I really want to help make Personal Finance simple for people to apply to their own lives. But the problem is that once you try to whittle the advice down into a pithy, step-by-step list, you’ve lost all of the nuance of a solution. The flowchart I’ve attached to this blogpost is from Reddit’s r/personalfinance wiki, and does the best job I’ve seen in trying to put this complicated process into something visual that’s easier to understand. The flowchart recommends that you continue to put money into retirement while you pay of “consumer debt”, which is in conflict with Dave Ramsey’s advice to temporarily put that on hold. Otherwise, there are quite a few similarities between the two methods.

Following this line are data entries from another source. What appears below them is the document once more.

Simulation summary

At the DFT-HSE06 level, NaBiS2 (Pm) shows an E_rel (reference: R3m ordering, 40% unlike pairs) of 49.27 meV per atom.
{"formula": "clean (111) surface of iridium", "case": "surface Ir atom (bonded to 2 H and 9 Ir; level with the adsorbate-free surface's top heavy atom) beside reacted trisilylamine (split into H3NSi3 (on Ir) and 6 × H (on Ir)), surface concentration Γ = 0.98 nm⁻²", "xc": "r2SCAN ΔSCF on r2SCAN+rVV10 geometries", "remark": "its lab check passed, but had no case like this; other products may be lower", "core-level Ir 4f7/2 binding energy (from the Fermi level, calibrated to one measured line) [eV]": 60.34, "core-level Ir 4f7/2 binding-energy shift (relative to the substrate's own line) [eV]": -0.47, "initial-state part of the Ir 4f7/2 shift (relative to the substrate's own line) [eV]": -0.48, "final-state (screening) part of the Ir 4f7/2 shift (relative to the substrate's own line) [eV]": 0.01}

First-principles data

At the r2SCAN+rVV10 level, AgIn$_4$GaSe$_8$ in P$\bar{4}$2m shows an in-plane electron effective mass m*$_{ab}$ of 0.14 m_0 and a conduction-band effective mass along c of 0.18 m_0.
According to r²SCAN, Ca$_3$OSe$_2$ in C2/c has an electron DOS effective mass of 1.3 m_0, a N$_C$ (300 K) of 3.9e+19 cm^-3, a splitting between the lowest and second-lowest conduction bands of 0.09 eV, a hole eff. mass of 1.5 m_0, a density-of-states mass m$_d$* for holes of 2.4 m_0 and a N$_V$ (300 K) of 9.3e+19 cm^-3.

DFT results

## CsPt2Se3 (R-3m), on the lattice of CsPt2S3
LAK results
theoretical E$_{g}$^dir: 1.184 eV

## cubic LaAlO3 (Pm-3m), +2% uniaxial strain along [110], other dimensions held
PBE+D4 results
theoretical E$_{g}$^dir: 3.287 eV
experimental value: unstrained LaAlO3 (perovskite, R-3c): band gap 5.6 eV

## LiC (#142)
GLLB-SC results
theoretical E$_{g}$^dir: 5.771 eV

## PbSe, sheet, on the lattice of SnSe
DFT (r2SCAN) results
theoretical E$_{g}$^dir: 1.406 eV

DFT results

When 1T-NiTe2 (space group P-3m1, No. 164) (+1% biaxial strain parallel to (0001)) is calculated with DFT-LDA, the volume is 22.0 Å³ per atom. In experiments on unstrained NiTe2 (P-3m1), the volume is 22.94 Å³/atom (diffraction).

Computed values

| Formula | Space group | System | Functional | Remark | Result | expt. |
|---|---|---|---|---|---|---|
| Hg8Zn3VSe12 | P1 | - | hybrid DFT (HSE06) | - | calculated bandgap energy 0.00 eV | - |
| MgHgCd2Se4 | I-42m | (102) surface | DFT (r2SCAN) | - | E_surf 0.36 J/m^2 | - |
| CeCoGa | C2/m | - | RPA on RPBE's orbitals, for PBEsol's lowest face | - | surface energy in the random phase approximation 1.63 J/m^2 | - |
| ordered Mg₀.₂Zn₀.₈S | I4̄ | - | DFT (r2SCAN) | - | G 32 GPa; modulus of elasticity 83 GPa | - |
| Pr2Tb3Si4 | P21/c | - | DFT (r2SCAN) | 4f moments left out; the magnetic order is undecided | largest site-resolved magnetic moment 0.10 μB; magnetization 0.06 T; spin polarization ratio at the Fermi energy (absolute value) 25 %; energy advantage of parallel spin alignment over the best alternative arrangement 4 meV per magnetic atom | - |
| Ba₅Ge₂N₆ | C2/c | - | DD-r²SCANH with spin-orbit coupling | - | calculated bandgap energy 2.64 eV | - |
| MgCrTi(PO4)3 | R3c | - | r²SCAN+U | - | E_form -2.74 eV atom⁻¹ | - |
| CsFe₄As₂ | R3̄m | - | DFT (r2SCAN) | - | B0 60 GPa | - |
| tetragonal yttrium pyrogermanate | - | - | DFT (r2SCAN) | - | average volume per atom 13.1 Å3/atom | volume = 13.01 Å³/atom (295 K, diffraction) |
| RbLiZn₂O₃ | P4₂/mnm | - | r²SCAN+rVV10 | - | average volume per atom 12.8 Å3/atom | volume = 13.08 Å³/atom (diffraction) |
| LaCu₄ | I4̄m2 | - | DFT (r2SCAN) | - | B0 94 GPa | - |
| Ba8Sr8Ca8Mo8O47S | Imm2 | - | hybrid DFT (HSE06) | - | calculated band-gap energy (incl. SOC) 2.90 eV | - |
| La4Bi2O9 | P1 | - | hybrid DFT (HSE06) | - | net magnetic moment μ 0.00 Bohr magnetons per atom | - |
| CoPS (cobalt phosphosulfide) | P2₁3 | - | hybrid DFT (HSE06) | - | calculated bandgap energy 2.08 eV | CoPS (pyrite-type derivative, tetragonal): band gap = 0.4 eV (298 K) |
| CdAl₂Se₄ (cadmium aluminum selenide) | Fd3̄m | - | G0W0 with spin-orbit coupling | - | calculated bandgap energy 2.79 eV | CdAl2Se4 (I-4): optical gap = 2.95 eV (assuming a direct transition, at room temperature, by optical transmittance and reflectance, on a single crystal) |
| CrB-type HfAl(112) | Cmcm | - | DFT (r2SCAN) | - | work function 4.01 eV | - |
| rhombohedral BiAlO3 | R3c | - | RPA on RPBE's orbitals, for r²SCAN's lowest face | - | surface energy in the random phase approximation 0.87 J/m^2 | - |
| double perovskite Nd₂CoMnO₆ | - | - | r²SCAN+U | - | G 78 GPa; modulus of elasticity 204 GPa | - |
| BaCdSe₂ | Pnma | - | hybrid DFT (HSE06) | - | calculated bandgap energy 2.08 eV | - |
| Sc₂SiS | Cmcm | - | hybrid DFT (HSE06) | - | average volume per atom 17.8 Å3/atom | - |
| NaHf₃N₄(0001) | P6₃/mmc | - | DFT (PBEsol) | - | E_surf 0.94 J/m^2 | - |
| CrMnPt6 | P4/mmm | - | DFT (r2SCAN) | the magnetic order is undecided | net magnetic moment μ 0.00 Bohr magnetons per atom | - |
| La2Ir2In | C2/c | - | DFT (r2SCAN) | - | net magnetic moment μ 0.00 Bohr magnetons per atom | - |
| Pr2InGe2 | P4/mbm | - | DFT (r2SCAN) | - | average volume per atom 25.4 Å3/atom | volume = 24.66 Å³/atom (diffraction) |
Simulation summary

Formula & Theory & net magnetic moment μ [μB/atom] \\
\hline
C40 VSi₂ & DFT-HSE06 & 0.14 \\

Computed values

crystal & case & theory & C-Ge-H angle [degrees] & Cl-Ge-H angle [degrees] \\
\hline
gaseous GeHMe2Cl & name: chlorodimethylgermane & ωB97X-D3(BJ) & 112 & 106 \\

I primarily used the Dave Ramsey method to get our household out of about $90,000 in debt, over the course of about 3.5 years. It also helped tremendously to build in a few YNAB (you need a budget) methods along the way, allowing us to pay for next month’s expenses using this month’s income. We also started putting all of our expenses on a single credit card, paying off in full every month, but continuing to budget and account for all of our expenses. This allowed us an additional emergency float, in case we needed it, as well as additional credit card rewards, etc.

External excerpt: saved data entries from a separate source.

Within HSE06, a (100) slab of Al2NiRhLa [P4/nmm] (slab thickness = 4.3 Å) is found to have a work function of 2.6 eV.
Within HSE06, a (001) slab of Ag2Mg4Sr [P42/mnm] (slab thickness = 11.4 Å) (remark: doubtful) is found to have a work function of 3.5 eV.
Within HISS, a (110) slab of RuY2Ca [P4/mmm] (slab thickness = 12.0 Å) is found to have a work function of 3.1 eV.
A (001) slab of pyrite-type RhO2 (slab thickness = 14.4 Å) was studied in PBEsol, where its work function equals 5.7 eV.
Within PBEsol, a (11-20) slab of CoAuIn2Sb2 [R-3m] (slab thickness = 4.4 Å) is found to have a work function of 4.4 eV.
Within PBEsol, a (100) slab of Mo3Ta4 [C2/m] (slab thickness = 15.2 Å) is found to have a work function of 4.2 eV.
Within r2SCAN+rVV10, a (100) slab of CoZrGe [Pnma] (slab thickness = 13.0 Å) is found to have a work function of 4.8 eV.
A (010) slab of Ni2Y3Si2 [Immm] (slab thickness = 8.1 Å) was studied in r2SCAN, where its work function equals 3.3 eV.
Within sX-LDA, a slab cut parallel to the (11-20) plane of PtBa2 (t ≈ 9 Å, outermost Pt atoms replaced with Pd) (remark: doubtful) is found to have a work function of 2.5 eV.
A (11-20) slab of Cu5Co2 [R-3m] (slab thickness = 3.7 Å) was studied in r2SCAN, where its work function equals 4.4 eV.
Within rVV10, a slab cut parallel to the (100) plane of Al3IrLa (film thickness ~9 Å) is found to have a work function of 4.0 eV.
Within PBEsol, the (10-11) surface of TiCo6Sn6 [P6/mmm] (4.0 Å film) is found to have a work function of 4.5 eV.
A (101) film of Au2SiTe4 (about 10 Å thick (on the ordered crystal's own axes)) was studied in r2SCAN, where its work function equals 5.0 eV.
Within HISS, a (101) slab of Al5RhRu4 [P4/m] (slab thickness = 10.8 Å) is found to have a work function of 4.2 eV.
Within PBEsol, a neutral Se vacancy (site 8 of 8) in a sheet of Hf4ZrSe8Te2 (30-atom cell) is found to have a work function of 4.8 eV.
A (101) slab of CrNb4Si3 [I4/mcm] (slab thickness = 10.9 Å) was studied in HSE06, where its work function equals 4.1 eV.
Within r2SCAN+SOC, the (110) surface of Hf2VC3 [I4/mmm] (6.7 Å film) is found to have a work function of 3.6 eV.
A (10-10) slab of AgMg3Ca2 [P63/mmc] (slab thickness = 15.8 Å) was studied in HISS, where its work function equals 3.2 eV.
A (001) slab of Co5FeMn6 [Immm] (slab thickness = 11.9 Å) was studied in r2SCAN (remark: doubtful), where its work function equals 4.5 eV.
The (11-20) surface of Ti4C2AsP [P-6m2] (7.8 Å film) was studied in v2-sregTM, where its work function equals 4.3 eV.
Within PBEsol, a (001) slab of ScGe3 [Cmcm] (slab thickness = 9.5 Å) is found to have a work function of 4.3 eV.
Within HISS, a (100) slab of GaTi3C [P4/mbm] (slab thickness = 5.8 Å) is found to have a work function of 2.6 eV.
A (010) slab of Ni2Nb2GeSi [Pmc21] (slab thickness = 14.2 Å) was studied in r2SCAN+rVV10, where its work function equals 4.2 eV.
The (111) surface of YbSn3 [Pm-3m] (10.7 Å film) was studied in HSE06, where its work function equals 3.8 eV.
Within rev-vdW-DF2, a (001) slab of CuNi4Se8 [F-43m] (slab thickness = 14.8 Å) is found to have a work function of 5.4 eV.
Within r2SCAN+SOC, a (101) slab of W2La3N6 [I4/mmm] (slab thickness = 11.7 Å) is found to have a work function of 2.8 eV.
A slab cut parallel to the (0001) plane of Al (film thickness ~14 Å) was studied in rMS-RPBEl, where its work function equals 3.8 eV.
Within HSE06, a (10-10) slab of PdCrP [P-62m] (slab thickness = 10.9 Å) is found to have a work function of 4.4 eV.
A (010) slab of Hf3Fe2Si4 [C2/m] (slab thickness = 7.8 Å) was studied in r2SCAN, where its work function equals 4.4 eV.
A (10-11) slab of Ga2BaGe2 [P-3m1] (slab thickness = 10.0 Å) was studied in rev-vdW-DF2 (remark: doubtful), where its work function equals 3.6 eV.
A (11-20) slab of SnAg3Mg4 [R-3m] (slab thickness = 9.5 Å) was studied in LDA, where its work function equals 3.9 eV.
A (111) slab of GaRh3 [Pm-3m] (slab thickness = 8.8 Å) was studied in HSE06, where its work function equals 5.0 eV.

Again–this is in conflict with the Ramsey method. We did utilize the ramsey method immediately, but once we got our budget under control, we added them back in when we could do so safely. Ramsey contends that “the only thing you can do with credit is go back into debt”, but that’s not really the whole truth. There are a variety of things in this world that rely on good credit, including getting a good rate on your insurance. So I believe there is a way to enjoy credit responsibly once you know you can trust yourself.
The path to solid finances is a long and hard road, and there are pieces of different programs that will work for some and not for others–and I am more than happy to help families figure out what will work for them.